Your objective
Copy out each line of the data below in which "phase" appears.

Records from a data source

=-=-=-=-=

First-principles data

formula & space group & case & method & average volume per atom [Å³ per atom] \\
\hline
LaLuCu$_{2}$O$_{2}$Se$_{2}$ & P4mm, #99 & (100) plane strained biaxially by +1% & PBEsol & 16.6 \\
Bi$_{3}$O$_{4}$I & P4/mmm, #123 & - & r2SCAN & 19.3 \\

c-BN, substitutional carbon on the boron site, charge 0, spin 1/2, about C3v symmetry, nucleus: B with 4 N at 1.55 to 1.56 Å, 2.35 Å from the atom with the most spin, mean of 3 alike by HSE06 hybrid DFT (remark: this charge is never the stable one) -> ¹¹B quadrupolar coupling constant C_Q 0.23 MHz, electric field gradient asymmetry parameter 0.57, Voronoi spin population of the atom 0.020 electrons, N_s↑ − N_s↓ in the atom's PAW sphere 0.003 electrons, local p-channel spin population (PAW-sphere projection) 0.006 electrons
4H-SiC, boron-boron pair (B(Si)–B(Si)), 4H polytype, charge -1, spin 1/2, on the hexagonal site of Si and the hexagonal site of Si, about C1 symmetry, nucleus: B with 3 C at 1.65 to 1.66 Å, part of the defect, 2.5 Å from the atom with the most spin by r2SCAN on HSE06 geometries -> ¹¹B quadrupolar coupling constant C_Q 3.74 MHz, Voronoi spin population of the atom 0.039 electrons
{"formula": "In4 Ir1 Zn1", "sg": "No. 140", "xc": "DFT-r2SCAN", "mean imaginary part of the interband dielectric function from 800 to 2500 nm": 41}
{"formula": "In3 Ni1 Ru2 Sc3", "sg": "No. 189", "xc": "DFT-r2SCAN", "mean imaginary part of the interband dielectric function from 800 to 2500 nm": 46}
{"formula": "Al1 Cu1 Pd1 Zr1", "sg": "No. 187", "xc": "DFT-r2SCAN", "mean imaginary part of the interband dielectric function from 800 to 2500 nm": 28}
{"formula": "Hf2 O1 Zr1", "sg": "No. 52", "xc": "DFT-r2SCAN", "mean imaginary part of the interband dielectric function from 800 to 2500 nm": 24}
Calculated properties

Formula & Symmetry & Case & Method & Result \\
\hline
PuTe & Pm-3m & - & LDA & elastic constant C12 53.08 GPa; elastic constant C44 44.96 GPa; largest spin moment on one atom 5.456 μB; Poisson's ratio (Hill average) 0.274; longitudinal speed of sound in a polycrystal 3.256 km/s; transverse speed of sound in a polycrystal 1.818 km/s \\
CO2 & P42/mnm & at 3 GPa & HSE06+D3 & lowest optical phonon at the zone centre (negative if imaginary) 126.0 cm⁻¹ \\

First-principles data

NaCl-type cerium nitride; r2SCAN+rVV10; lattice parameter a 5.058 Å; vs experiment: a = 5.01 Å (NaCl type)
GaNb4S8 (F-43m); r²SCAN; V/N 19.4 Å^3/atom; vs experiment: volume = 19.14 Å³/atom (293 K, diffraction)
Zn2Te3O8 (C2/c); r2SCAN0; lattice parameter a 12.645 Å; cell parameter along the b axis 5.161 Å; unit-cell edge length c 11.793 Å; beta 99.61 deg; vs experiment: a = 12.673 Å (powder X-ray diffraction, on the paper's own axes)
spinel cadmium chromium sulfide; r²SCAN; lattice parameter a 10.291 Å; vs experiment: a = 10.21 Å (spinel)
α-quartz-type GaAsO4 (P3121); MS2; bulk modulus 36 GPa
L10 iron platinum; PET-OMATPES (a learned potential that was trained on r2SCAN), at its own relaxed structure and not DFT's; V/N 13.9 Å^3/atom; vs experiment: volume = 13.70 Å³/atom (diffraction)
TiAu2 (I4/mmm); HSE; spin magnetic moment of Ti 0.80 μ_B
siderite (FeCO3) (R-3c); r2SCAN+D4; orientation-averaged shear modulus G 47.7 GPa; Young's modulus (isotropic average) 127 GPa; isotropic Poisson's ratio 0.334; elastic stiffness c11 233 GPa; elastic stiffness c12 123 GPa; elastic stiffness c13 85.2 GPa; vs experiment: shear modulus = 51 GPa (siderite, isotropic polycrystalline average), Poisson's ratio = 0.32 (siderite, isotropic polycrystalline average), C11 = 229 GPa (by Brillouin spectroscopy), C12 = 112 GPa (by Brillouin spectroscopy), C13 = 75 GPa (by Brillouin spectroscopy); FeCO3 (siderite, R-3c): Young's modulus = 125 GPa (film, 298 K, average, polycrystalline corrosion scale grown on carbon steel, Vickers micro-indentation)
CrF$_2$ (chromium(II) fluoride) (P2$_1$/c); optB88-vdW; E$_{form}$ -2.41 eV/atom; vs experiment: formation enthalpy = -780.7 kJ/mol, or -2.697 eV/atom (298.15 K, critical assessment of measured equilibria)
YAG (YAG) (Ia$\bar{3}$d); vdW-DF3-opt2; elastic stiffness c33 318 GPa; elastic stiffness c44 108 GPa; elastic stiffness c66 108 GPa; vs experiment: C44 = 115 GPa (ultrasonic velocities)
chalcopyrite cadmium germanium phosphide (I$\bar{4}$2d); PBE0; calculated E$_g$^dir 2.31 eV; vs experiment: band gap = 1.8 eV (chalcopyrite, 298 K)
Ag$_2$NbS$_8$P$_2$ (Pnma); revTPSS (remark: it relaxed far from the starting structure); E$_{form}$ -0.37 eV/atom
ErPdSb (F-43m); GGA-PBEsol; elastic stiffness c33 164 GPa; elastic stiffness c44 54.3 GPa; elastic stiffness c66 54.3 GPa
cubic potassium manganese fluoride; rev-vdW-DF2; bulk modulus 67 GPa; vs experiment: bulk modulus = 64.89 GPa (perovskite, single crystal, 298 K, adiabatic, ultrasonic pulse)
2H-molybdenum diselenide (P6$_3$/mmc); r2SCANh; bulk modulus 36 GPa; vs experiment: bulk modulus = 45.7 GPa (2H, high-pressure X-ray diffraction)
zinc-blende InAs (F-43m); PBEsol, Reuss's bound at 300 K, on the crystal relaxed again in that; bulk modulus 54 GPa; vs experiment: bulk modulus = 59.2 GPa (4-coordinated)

=-=-=-=-=

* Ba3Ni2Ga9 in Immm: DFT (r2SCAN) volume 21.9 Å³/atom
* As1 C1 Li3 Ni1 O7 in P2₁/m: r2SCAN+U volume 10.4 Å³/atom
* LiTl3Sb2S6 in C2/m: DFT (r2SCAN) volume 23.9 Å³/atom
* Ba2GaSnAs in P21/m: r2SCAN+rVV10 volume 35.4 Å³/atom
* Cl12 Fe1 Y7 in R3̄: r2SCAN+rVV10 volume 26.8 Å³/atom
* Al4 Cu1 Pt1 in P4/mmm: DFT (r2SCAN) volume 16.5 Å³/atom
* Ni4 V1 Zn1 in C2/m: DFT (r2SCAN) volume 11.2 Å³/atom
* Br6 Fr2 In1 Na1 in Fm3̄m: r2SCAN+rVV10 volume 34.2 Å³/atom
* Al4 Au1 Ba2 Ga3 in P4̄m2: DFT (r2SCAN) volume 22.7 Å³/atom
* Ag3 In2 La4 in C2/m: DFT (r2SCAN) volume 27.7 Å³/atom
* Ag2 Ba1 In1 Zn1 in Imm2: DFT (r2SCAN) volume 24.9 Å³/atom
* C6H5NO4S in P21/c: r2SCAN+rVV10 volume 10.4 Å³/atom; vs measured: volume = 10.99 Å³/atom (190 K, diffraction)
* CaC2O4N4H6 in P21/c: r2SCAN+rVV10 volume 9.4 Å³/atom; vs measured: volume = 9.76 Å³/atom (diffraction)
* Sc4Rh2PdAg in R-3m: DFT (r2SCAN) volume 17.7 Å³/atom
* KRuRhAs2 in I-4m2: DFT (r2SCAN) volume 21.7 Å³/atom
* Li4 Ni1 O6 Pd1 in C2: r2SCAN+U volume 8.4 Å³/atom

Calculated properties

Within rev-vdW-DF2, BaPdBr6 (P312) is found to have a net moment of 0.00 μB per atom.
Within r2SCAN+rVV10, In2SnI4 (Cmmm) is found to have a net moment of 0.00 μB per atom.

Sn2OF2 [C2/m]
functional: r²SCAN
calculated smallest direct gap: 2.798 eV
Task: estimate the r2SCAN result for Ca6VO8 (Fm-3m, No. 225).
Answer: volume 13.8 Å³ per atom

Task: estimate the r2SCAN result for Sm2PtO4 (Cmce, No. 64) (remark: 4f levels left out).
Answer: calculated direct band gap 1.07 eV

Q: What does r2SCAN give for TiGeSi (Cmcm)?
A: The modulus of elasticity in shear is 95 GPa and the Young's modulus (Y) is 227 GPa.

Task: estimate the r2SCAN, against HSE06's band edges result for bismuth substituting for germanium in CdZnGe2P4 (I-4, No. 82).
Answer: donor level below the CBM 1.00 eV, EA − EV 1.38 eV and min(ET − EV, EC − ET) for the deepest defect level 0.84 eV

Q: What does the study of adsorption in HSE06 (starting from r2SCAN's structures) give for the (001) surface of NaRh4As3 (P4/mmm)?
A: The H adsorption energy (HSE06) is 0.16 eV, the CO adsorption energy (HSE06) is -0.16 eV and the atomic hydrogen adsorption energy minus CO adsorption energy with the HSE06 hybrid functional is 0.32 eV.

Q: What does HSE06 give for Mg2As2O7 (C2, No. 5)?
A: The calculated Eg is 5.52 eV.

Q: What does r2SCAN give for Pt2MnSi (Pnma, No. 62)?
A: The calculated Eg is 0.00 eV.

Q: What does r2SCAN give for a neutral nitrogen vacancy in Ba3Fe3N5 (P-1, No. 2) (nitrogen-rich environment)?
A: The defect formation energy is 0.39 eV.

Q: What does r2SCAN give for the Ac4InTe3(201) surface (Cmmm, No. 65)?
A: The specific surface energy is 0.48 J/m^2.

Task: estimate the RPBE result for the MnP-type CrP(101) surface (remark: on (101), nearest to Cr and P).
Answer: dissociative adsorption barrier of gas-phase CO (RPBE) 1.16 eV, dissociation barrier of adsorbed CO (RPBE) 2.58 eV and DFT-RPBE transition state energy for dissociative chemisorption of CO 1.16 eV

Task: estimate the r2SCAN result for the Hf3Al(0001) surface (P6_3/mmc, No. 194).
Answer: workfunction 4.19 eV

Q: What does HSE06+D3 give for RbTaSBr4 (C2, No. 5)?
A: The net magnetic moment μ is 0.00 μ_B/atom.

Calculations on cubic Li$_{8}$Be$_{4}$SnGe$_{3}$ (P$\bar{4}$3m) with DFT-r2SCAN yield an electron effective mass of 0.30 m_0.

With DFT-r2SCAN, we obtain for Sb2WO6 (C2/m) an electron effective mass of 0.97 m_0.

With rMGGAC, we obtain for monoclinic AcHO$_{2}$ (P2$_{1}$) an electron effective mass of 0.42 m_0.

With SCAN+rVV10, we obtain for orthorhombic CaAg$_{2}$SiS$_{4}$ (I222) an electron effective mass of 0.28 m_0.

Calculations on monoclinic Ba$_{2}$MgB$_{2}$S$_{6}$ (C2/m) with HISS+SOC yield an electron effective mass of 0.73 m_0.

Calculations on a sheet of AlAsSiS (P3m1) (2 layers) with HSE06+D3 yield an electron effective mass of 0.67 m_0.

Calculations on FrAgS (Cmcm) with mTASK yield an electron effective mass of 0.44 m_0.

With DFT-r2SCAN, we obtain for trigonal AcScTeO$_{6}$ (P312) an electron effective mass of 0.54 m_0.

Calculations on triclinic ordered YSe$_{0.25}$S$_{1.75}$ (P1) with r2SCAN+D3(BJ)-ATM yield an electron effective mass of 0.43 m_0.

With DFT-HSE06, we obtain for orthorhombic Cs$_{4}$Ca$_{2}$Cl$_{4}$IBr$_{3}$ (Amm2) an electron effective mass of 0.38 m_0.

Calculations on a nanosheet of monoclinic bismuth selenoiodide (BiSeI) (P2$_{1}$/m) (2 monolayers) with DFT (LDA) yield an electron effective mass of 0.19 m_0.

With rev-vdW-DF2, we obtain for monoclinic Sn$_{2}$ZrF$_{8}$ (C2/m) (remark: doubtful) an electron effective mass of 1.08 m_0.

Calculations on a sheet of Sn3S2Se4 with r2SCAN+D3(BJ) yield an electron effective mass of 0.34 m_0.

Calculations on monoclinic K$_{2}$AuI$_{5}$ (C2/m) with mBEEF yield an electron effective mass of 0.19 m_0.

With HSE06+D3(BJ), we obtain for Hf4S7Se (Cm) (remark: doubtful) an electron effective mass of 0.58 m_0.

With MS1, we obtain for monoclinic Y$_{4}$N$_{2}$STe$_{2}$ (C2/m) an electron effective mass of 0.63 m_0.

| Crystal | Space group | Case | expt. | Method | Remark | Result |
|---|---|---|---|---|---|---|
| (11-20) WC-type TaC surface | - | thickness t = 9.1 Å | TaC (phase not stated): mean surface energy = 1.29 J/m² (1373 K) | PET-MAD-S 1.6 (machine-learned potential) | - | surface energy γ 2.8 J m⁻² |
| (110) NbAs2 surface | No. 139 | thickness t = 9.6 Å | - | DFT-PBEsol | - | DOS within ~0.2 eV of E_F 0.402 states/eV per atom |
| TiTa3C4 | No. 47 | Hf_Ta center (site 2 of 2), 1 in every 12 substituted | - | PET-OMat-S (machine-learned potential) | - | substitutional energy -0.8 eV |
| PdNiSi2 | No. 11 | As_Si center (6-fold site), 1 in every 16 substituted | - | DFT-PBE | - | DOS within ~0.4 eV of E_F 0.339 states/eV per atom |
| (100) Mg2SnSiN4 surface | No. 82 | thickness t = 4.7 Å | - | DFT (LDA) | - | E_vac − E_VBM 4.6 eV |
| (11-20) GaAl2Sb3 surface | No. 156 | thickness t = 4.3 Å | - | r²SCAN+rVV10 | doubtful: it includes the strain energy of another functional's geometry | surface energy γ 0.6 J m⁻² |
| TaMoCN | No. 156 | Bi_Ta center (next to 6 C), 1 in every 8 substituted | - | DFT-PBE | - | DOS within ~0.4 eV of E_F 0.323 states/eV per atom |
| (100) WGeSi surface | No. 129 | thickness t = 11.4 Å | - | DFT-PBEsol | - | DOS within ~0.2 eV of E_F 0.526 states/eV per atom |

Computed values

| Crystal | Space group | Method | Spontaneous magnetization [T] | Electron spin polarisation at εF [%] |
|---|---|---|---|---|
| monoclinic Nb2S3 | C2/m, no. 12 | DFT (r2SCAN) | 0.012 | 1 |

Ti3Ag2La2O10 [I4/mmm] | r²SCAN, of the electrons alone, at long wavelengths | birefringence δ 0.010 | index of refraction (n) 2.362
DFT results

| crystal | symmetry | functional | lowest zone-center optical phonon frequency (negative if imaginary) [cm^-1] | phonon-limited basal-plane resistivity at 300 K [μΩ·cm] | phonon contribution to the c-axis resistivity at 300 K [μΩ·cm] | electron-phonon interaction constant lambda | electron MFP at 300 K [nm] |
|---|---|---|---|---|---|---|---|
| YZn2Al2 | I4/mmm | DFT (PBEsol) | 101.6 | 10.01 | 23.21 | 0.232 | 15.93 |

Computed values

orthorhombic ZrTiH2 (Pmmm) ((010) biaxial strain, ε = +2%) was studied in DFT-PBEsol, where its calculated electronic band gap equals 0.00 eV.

=-=-=-=-=

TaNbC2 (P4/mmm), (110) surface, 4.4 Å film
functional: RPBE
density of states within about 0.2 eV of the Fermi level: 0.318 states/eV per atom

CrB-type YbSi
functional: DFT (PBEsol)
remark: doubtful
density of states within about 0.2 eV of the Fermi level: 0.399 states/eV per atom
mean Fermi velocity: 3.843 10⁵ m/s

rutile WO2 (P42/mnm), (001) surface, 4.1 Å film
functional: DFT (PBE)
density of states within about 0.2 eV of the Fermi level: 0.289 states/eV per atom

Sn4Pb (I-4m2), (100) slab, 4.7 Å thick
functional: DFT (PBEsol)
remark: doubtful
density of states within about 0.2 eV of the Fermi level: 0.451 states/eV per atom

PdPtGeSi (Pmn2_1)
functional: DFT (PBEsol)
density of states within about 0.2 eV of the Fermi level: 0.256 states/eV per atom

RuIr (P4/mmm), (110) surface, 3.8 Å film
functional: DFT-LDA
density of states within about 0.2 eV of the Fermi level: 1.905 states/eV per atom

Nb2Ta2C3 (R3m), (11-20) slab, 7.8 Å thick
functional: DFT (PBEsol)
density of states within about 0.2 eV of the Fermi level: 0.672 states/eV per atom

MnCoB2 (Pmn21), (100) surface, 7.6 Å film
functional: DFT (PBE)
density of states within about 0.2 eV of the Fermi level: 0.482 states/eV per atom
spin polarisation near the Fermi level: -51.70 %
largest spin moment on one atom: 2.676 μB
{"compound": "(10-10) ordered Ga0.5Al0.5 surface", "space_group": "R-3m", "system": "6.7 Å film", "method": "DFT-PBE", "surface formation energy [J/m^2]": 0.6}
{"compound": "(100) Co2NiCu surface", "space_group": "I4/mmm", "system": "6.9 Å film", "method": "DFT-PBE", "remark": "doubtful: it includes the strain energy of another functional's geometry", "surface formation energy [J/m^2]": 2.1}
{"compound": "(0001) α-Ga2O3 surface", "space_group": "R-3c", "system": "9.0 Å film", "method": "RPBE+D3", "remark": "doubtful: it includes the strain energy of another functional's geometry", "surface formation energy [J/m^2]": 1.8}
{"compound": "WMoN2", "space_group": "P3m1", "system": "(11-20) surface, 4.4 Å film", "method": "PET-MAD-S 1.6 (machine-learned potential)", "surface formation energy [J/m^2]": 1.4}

=-=-=-=-=

Result of the task
Answer: dissociative adsorption barrier of gas-phase CO (RPBE) 1.16 eV, dissociation barrier of adsorbed CO (RPBE) 2.58 eV and DFT-RPBE transition state energy for dissociative chemisorption of CO 1.16 eV
| (11-20) WC-type TaC surface | - | thickness t = 9.1 Å | TaC (phase not stated): mean surface energy = 1.29 J/m² (1373 K) | PET-MAD-S 1.6 (machine-learned potential) | - | surface energy γ 2.8 J m⁻² |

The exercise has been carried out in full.